Flashback — The Town, part 1

Chestertown, Maryland is a small town on the Eastern Shore, in Kent County, one of Maryland’s least populous counties.  It sits on the Chester River, which winds inland from the Chesapeake Bay starting just north of Kent Island, and separates Kent and Queen Anne counties.  (Kent Island is actually part of Queen Anne County.)  Like most Eastern Shore rivers, the Chester is really just an extension of the Bay, placid and tidal.

Chestertown is reached by heading north on Rte. 301 at the 301-50 split in Queenstown.  This distinguishes it from the rapidly developing communities along Rte 50, like Kent Island, Easton, and Cambridge, and from the mass of traffic that heads through these places to Ocean City, MD every summer weekend.

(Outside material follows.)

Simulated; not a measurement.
{"formula": "Rb2LaAcSe4", "space_group": "P2/m", "property": "orbital make-up of the electronic states", "method": {"name": "r²SCAN+rVV10, with Löwdin's projections of the states", "program": "our DFT code", "known_error": "In our tests on 61 crystals, our DFT code and VASP agreed within 0.05 eV on a centre and 1 point on a share nine times in ten, but another choice of orbitals often changes a share by 10 to 60% of itself, and typically moves a centre by 0.1 eV, or by 0.3 for an early metal's d and 0.7 for a metal's p."}, "notes": ["Our DFT code projects the states on free atoms' orbitals, made orthogonal by Löwdin's method, and our own script averages over energy, so counts and shares are approximate.", "A shell's centre is the mean energy of the middle 80% of its filled states, over all its element's atoms, and its marks are the means around their 10% and 90% points. Its count includes its share of the bonds, so a formally empty shell has one too.", "Energies are from the valence-band top, and states are counted down to −12 eV, or −17 for Rb 4p, La 5d, Ac 6d and Se 4p. A shell may have gaps between its marks, so its centre is a mean and needn't be a level. Weight in a distant band can pull a mark far out, and the centre too.", "The shares of the highest filled and the lowest empty state are means over any states that are degenerate with them. Those within 0.3 eV can differ, since a flatter band nearby can outweigh that state.", "The rest of the states lies in shells that aren't named, such as most elements' outer s, or in no orbital, as between the atoms. Most metals' empty p shells aren't projected on, so their neighbours' counts and shares take in part of that weight.", "The d shells of La and Ac are wide enough to take in part of the neighbours' states, so their weight in the filled states can be too high.", "The f shell of La is empty in the free atom, so its count is mixed in from other states, and its weight in the filled states depends much on the projection.", "The f shell of Ac is empty in the free atom, so its count is mixed in from other states, and its weight in the filled states depends much on the projection.", "r²SCAN puts the empty f levels of La too low, so their share of the lowest empty states can be too high.", "These states are calculated without spin–orbit coupling, which would split Rb 4p and Se 4p.", "The remaining notes are on the crystal's structure and ground state.", "The gap in r²SCAN+rVV10 is typically 20 to 30% too narrow, by our tests.", "With spin–orbit coupling a gap in r²SCAN+rVV10 is usually too narrow, so it needn't be nearer the real one than the gap without."], "values": {"filled_shells": {"Rb 4p": {"electrons_per_atom": 6.0, "centre_eV": -9.99, "lower_mark_eV": -10.4, "upper_mark_eV": -9.8}, "La 5d": {"electrons_per_atom": 1.7, "centre_eV": null, "lower_mark_eV": null, "upper_mark_eV": -0.7}, "La 4f": {"electrons_per_atom": 0.2, "centre_eV": -0.51, "lower_mark_eV": -2.8, "upper_mark_eV": -0.2}, "Ac 6d": {"electrons_per_atom": 1.8, "centre_eV": null, "lower_mark_eV": null, "upper_mark_eV": -0.7}, "Ac 5f": {"electrons_per_atom": 0.5, "centre_eV": -1.84, "lower_mark_eV": -10.7, "upper_mark_eV": -0.2}, "Se 4p": {"electrons_per_atom": 4.9, "centre_eV": -0.94, "lower_mark_eV": -1.8, "upper_mark_eV": -0.2}}, "shares_within_0.3_eV_of_the_valence_band_top_percent": {"Se 4p": 90, "Ac 5f": 3, "La 4f": 2, "Ac 6d": 1, "La 5d": 1, "the rest": 3}, "shares_within_0.3_eV_of_the_conduction_band_bottom_percent": {"La 5d": 40, "Ac 6d": 32, "Se 4p": 7, "La 4f": 3, "Ac 5f": 1, "the rest": 17}, "shares_of_the_highest_filled_state_percent": {"Se 4p": 89, "Ac 5f": 5, "La 4f": 4, "the rest": 2}, "shares_of_the_lowest_empty_state_percent": {"La 5d": 46, "Ac 6d": 29, "Se 4p": 7, "the rest": 18}}, "structure": {"cell": {"a": 7.814, "b": 4.51, "c": 8.315, "beta": 108.24}, "sites": [["Rb", "1a", 0, 0, 0], ["Rb", "1e", 0.5, 0.5, 0], ["La", "1f", 0, 0.5, 0.5], ["Ac", "1g", 0.5, 0, 0.5], ["Se", "2m", 0.2288, 0, 0.706], ["Se", "2n", 0.2567, 0.5, 0.2904]], "relaxed_in": "r²SCAN+rVV10", "starting_structure": "a calculated one from the Alexandria database"}, "ground_state": {"method": "r²SCAN+rVV10", "program": "our DFT code", "energy_above_hull_meV_per_atom": 3, "magnetic_order": "none"}, "notes_on_the_results": {"notes": ["Part of La 5d lies far down, among the s bands, which pull its lower mark down to −9.9 eV, and can pull its centre too, which comes out at −2.00 eV, so neither is given as a value.", "Part of Ac 6d lies far down, among the s bands, which pull its lower mark down to −11.1 eV, and can pull its centre too, which comes out at −2.60 eV, so neither is given as a value.", "The highest energy at which Rb 4p holds most of the states is −9.59 eV, and the next band begins 7.25 eV above that."]}, "run_times": {"this_property": ["Our DFT code, r²SCAN+rVV10 single point with density of states (8 atoms, 96 k-points, 672-point k-mesh for the density of states): 72 s on 16 vCPUs (Intel Xeon)."]}}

Kent County has a few other towns, most notably Rock Hall on the Bay, but is mostly rural.  The county comprehensive plan is intended to maintain that, and emphasizes new development around existing population centers.  This is in contrast to Queen Anne County, where developments appear to be springing up in cornfields everywhere.

Chestertown was once a major port of call on the Chesapeake.  It has a large number of well-preserved or restored old homes and other buildings, along and close to the waterfront, and a downtown area with a number of eclectic shops and small restaurants.

Flashback — Waterfront

First, an introduction.  We are a middle-aged couple in our mid-50’s, with three children ranging in age from almost 20 to 26.  I’ve been working as a NASA contractor in Greenbelt, MD for over 30 years.  My wife has worked as an administrator for another government contractor for several years.  We have lived in our current house in a nearby suburb for more than 20 years.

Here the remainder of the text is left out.